This engraving of a London fog by Henry Linton (1815–1899), published in The Illustrated London News of January 2, 1847, shows people carrying flaming torches to lead the way for others.
The burning of soft coal containing sulfur within the city during the 19th century created a thick, poisonous fog. This fog, called a pea soup fog because of its yellow-green color, was likely responsible for many deaths in the city.
(Portion of A Wikimedia Commons image, Wellcome Trust photo no. L0032640. Click for larger image.)

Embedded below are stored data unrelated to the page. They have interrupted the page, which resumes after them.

orthorhombic ZnSiN2 (Pna21) by DD-RSH-CAM with spin-orbit coupling => computed Eg 5.60 eV
Cm3TaO7 (Cmcm) by HSE => computed Eg 4.43 eV
hexagonal Zr7Ge2C6 (P63/mmc) by r²SCAN => computed Eg 0.00 eV
alpha-GaO(OH) (Pnma) by HSE => computed Eg 5.24 eV [experiment: GaO(OH) (Pnma): band gap = 4.9 eV (nanostructure, UV-vis absorption)]
trigonal ZnTaAsO6 (P312) by r²SCAN => computed Eg 2.70 eV
wolframite-type ScTaO4 (P2/c) by evGW0 => computed Eg 6.70 eV
monoclinic BN2S2OF7 (P21/m) by HSE => computed Eg 7.52 eV
orthorhombic KSn2I4Br (Cmcm) by HSE => computed Eg 1.87 eV
beta-Si3N4 by GW (G0W0@r2SCAN) => computed Eg 6.74 eV [experiment: Si3N4 (amorphous): band gap = 5.0 eV (stoichiometric)]
hexagonal NaSnN (P63mc) by HSE => computed Eg 1.81 eV
trigonal Hf8Al2Pb2N5 (P-3m1) by r²SCAN => computed Eg 0.00 eV
tetragonal SrAgSF (P4/nmm) by DD-RSH-CAM with spin-orbit coupling => computed Eg 3.14 eV
trigonal MnZn2P2 (P-3m1) by HSE => computed Eg 0.73 eV
NdGaO3 (Pnma), start: r²SCAN by GW (G0W0@r2SCAN) (remark: 4f levels left out) => computed Eg 6.04 eV [experiment: band gap = 3.8 eV (single crystal)]
orthorhombic SmPdSn (Pnma) by r²SCAN (remark: 4f levels left out) => computed Eg 0.00 eV
monoclinic BiP9 (P21/m) by HSE => computed Eg 2.01 eV
vacancy-ordered double perovskite Cs2TeCl6 by HSE => computed Eg 3.40 eV [experiment: optical gap = 3.15 eV (powder, 300 K, UV-vis absorption)]
trigonal Ba8RuTa15O48 (P312) by r²SCAN => computed Eg 1.85 eV
Ag2S (Cmcm) by HSE => computed Eg 2.09 eV [experiment: Ag2S (low-temperature monoclinic, P21/c): band gap = 1.0 eV (298 K)]
NdCuO3 (R-3c) by HSE (remark: 4f levels left out) => computed Eg 1.89 eV
Si40C39 (I-4) by HSE => computed Eg 1.00 eV
rhombohedral Tl2Ge2S3 (R-3m) by HSE => computed Eg 0.11 eV
tetragonal FrLiAl4Sb2Te4 (I-4m2) by r2SCAN+D4 => computed Eg 1.43 eV
YBi2O4Cl (P4/mmm) by HSE => computed Eg 2.43 eV [experiment: band gap = 2.5 eV (powder, diffuse reflectance)]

Prior research established that electrically charged water droplets are more likely to
adhere to each other when they
collide, so the droplet size increases.[4] Too much charging will result in
electrical forces that exceed the droplet
surface tension, at which point the large droplets will
fragment.[4] Such droplet charging in clouds has been realized by injecting
corona discharge ions upwards from the
ground.[4] Fog droplets are typically about 1-10
micrometer in
diameter, smaller than cloud droplets, so electrical effects are
proportionally greater, and the UAV
propulsion batteries are available to provide the charging.[4] An
unpopulated valley with frequent fog in
Somerset, England, at 51.09788°N, 2.486905°W, near
Castle Cary, was the area used for this study.[4]
Giles Harrison,
lead author of the study and a professor of
atmospheric physics in the
Department of Meteorology at the University of Reading, is
quoted in
The Guardian as saying,
“Electric charge can slow evaporation, or even - and this is always amazing to me - cause drops to explode because the electric force on them exceeds the surface tension holding them together."[5]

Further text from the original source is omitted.